Rio Vista Project: Students Design Cul de Sacs that Welcome Neighbors to the L.A. River | KCET
Rio Vista Project: Students Design Cul de Sacs that Welcome Neighbors to the L.A. River
The NELA River Collaborative project builds upon the growing momentum of efforts already underway to transform the Los Angeles River into a "riverfront district" and to create a focal point of community revitalization. For more information visit www.mylariver.orgKCET Departures is the media partner of the Northeast Los Angeles Riverfront Collaborative.
As part of the Northeast Los Angeles River Collaborative's exploration of a River front district, students from the L.A. River School are engaged in a learning activity focused on street-end design and ways they can work with the community to convert these entry points to the L.A. River into community assets, spaces called Rio Vistas. The students are separated into three groups, each designing a cul de sac. One group's design will be selected by a panel of experts to move to implementation. The winning group will receive $500.
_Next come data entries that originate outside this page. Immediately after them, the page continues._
Computed values

HfZrO4 (space group Pc), Pt on Hf's site, net spin 1 μB at charge +1 and 0 μB at charge 0 by HSE06 → generalized coordinate change ΔQ, charge states +1/0 2.47 amu^½ Å, largest single-atom relaxation between charge states +1 and 0 0.18 Å
wurtzite GaN (space group P63mc), interstitial W, net spin 0 μB at charge +4 and 1 μB at charge +3, in a metastable form at charge +3 by HSE06 → generalized coordinate change ΔQ, charge states +4/+3 3.38 amu^½ Å, largest single-atom relaxation between charge states +4 and +3 0.17 Å
diamond cubic silicon, Pt–Ga complex (Pt(Si)–Ga(Si)), M_tot = 1 μ_B at q = 0, M_tot = 0 μ_B at q = -1 by HISS (remark: the spin is unsure) → generalized coordinate change ΔQ, charge states 0/-1 3.04 amu^½ Å, largest single-atom relaxation between charge states 0 and -1 0.16 Å
near-interfacial V_Si center in a HfO2-on-Si(001) stack, Si side of interface 1 (upper Si(001) face adjoining HfO2), depth 1.7 Å, site with 4 Si neighbors by HSE06 (remark: one site in one model; includes a wider rearrangement of the stack; not converged with the cell's size; this method missed its lab check; includes rebonding) → offset ΔQ of the potential energy minima in the configuration coordinate diagram, +1/-1 18.9 amu^½ Å
4H-silicon carbide (space group No. 186), Ti interstitial defect (Ti(i)), M_tot = 1 μ_B at q = +3, M_tot = 2 μ_B at q = +2 by DD-r2SCAN → generalized coordinate change ΔQ, charge states +3/+2 1.04 amu^½ Å, largest single-atom relaxation between charge states +3 and +2 0.11 Å
monoclinic hafnium oxide, vacancy–In complex (V(O)–In(Hf)), 3-coordinate O site, mean O–Hf bond length 2.08 Å, spin-only moments 1 μB (charge 0) and 0 μB (charge -1) by HSE06 (remark: one charge is never the lowest (negative U)) → generalized coordinate change ΔQ, charge states 0/-1 6.95 amu^½ Å, largest single-atom relaxation between charge states 0 and -1 0.62 Å
α-quartz silica, Sb on the Si site (Sb(Si)), spin magnetic moments of 1 and 0 μB in charge states 0 and -1, respectively, metastable in charge state 0 by HISS → generalized coordinate change ΔQ, charge states 0/-1 4.07 amu^½ Å, largest single-atom relaxation between charge states 0 and -1 0.27 Å
wurtzite aluminum nitride (space group No. 186), C interstitial defect (C(i)), spin magnetic moments of 0 and 1 μB in charge states +2 and +1, respectively, metastable in charge state +2 by r2SCAN → generalized coordinate change ΔQ, charge states +2/+1 3.55 amu^½ Å, largest single-atom relaxation between charge states +2 and +1 0.57 Å
near-interface N vacancy in Si3N4/Si(111), site in the amorphous Si3N4 film, 2.2 Å off interface 2, CN = 3 (Si) by HSE06 (remark: one site in one model; one charge is only metastable; this method missed its lab check; includes rebonding) → offset ΔQ of the potential energy minima in the configuration coordinate diagram, 0/-1 11.3 amu^½ Å
hexagonal La2O3 (space group P-3m1), Zn on La's site, net spin 0 μB at charge -1 and 1 μB at charge -2 by HISS (remark: one charge is never the lowest (negative U)) → generalized coordinate change ΔQ, charge states -1/-2 6.48 amu^½ Å, largest single-atom relaxation between charge states -1 and -2 0.69 Å
near-interfacial H_i defect in the SiO2-on-Si(001) structure (model #2), bonded to 2 Si (charge +1) or 1 Si (charge -1), 0.4 Å into Si from interface 2 by HSE06 (remark: one site in one model; its depth differs with its charge; this method missed its lab check; includes rebonding) → offset ΔQ of the potential energy minima in the configuration coordinate diagram, +1/-1 6.7 amu^½ Å
zinc-blende SiGe (space group No. 216), Re on the Si site (Re(Si)), ordered alloy, total magnetic moment 1 μB for q = 0 and 0 μB for q = -1 by DD-r2SCAN → generalized coordinate change ΔQ, charge states 0/-1 0.75 amu^½ Å, largest single-atom relaxation between charge states 0 and -1 0.03 Å
O vacancy near the interface of a HfO2 and SiO2 bilayer on Si(001), HfO2 outermost, lower Si(001)/a-SiO2 interface (interface 4), 0.9 Å into the a-SiO2, site bonded to 2 Si by HSE06 (remark: one site in one model; one charge is only metastable; this method missed its lab check; includes rebonding) → offset ΔQ of the potential energy minima in the configuration coordinate diagram, +1/0 14.7 amu^½ Å
baddeleyite (zirconia), Te on the O site (Te(O)), 4-fold Zr-coordinated O site, mean distance 2.21 Å, total magnetic moment 1 μB for q = +5 and 0 μB for q = +4, metastable configuration for q = +5 by HSE06 (remark: it has rearranged away from the named sites; one charge is never the lowest (negative U); an unsure charge correction) → generalized coordinate change ΔQ, charge states +5/+4 3.07 amu^½ Å, largest single-atom relaxation between charge states +5 and +4 0.19 Å
corundum (alumina), Sb on the Al site (Sb(Al)), M_tot = 0 μ_B at q = +2, M_tot = 1 μ_B at q = +1 by r2SCAN (remark: one charge is never the lowest (negative U)) → generalized coordinate change ΔQ, charge states +2/+1 2.31 amu^½ Å, largest single-atom relaxation between charge states +2 and +1 0.19 Å
β-silicon nitride, Mg on the Si site (Mg(Si)), M_tot = 1 μ_B at q = -1, M_tot = 0 μ_B at q = -2 by r2SCAN → generalized coordinate change ΔQ, charge states -1/-2 0.95 amu^½ Å, largest single-atom relaxation between charge states -1 and -2 0.09 Å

It was our second day out, and this time, we visited the RAC Design Build studio before going out to the river. One of the first things I noticed there was a fixture on the ceiling that gave out light through the outline of an apple. This design studio turned an old Mac system into a ceiling light! How cool is that?
With a little creativity, they turned something old into something useful, and in my opinion, this is what the Rio Vista Project is all about. We are taking these old and uncared for street ends and turning them into places where community members can not only enter the river through, but also sit down and relax, maybe even have a cup of coffee with a friend and enjoy the beautiful scenery the river has to offer. With a little creativity and guidance from Miguel Luna and his partners at the Northeast L.A. River Collaborative, we are designing these street ends to become beautiful river entrances that everyone can use and enjoy.
The Rio Vista Project has explored 27 cul de sacs along the L.A. River in Elysian Valley as possible sites that students can design a new entry point to the River.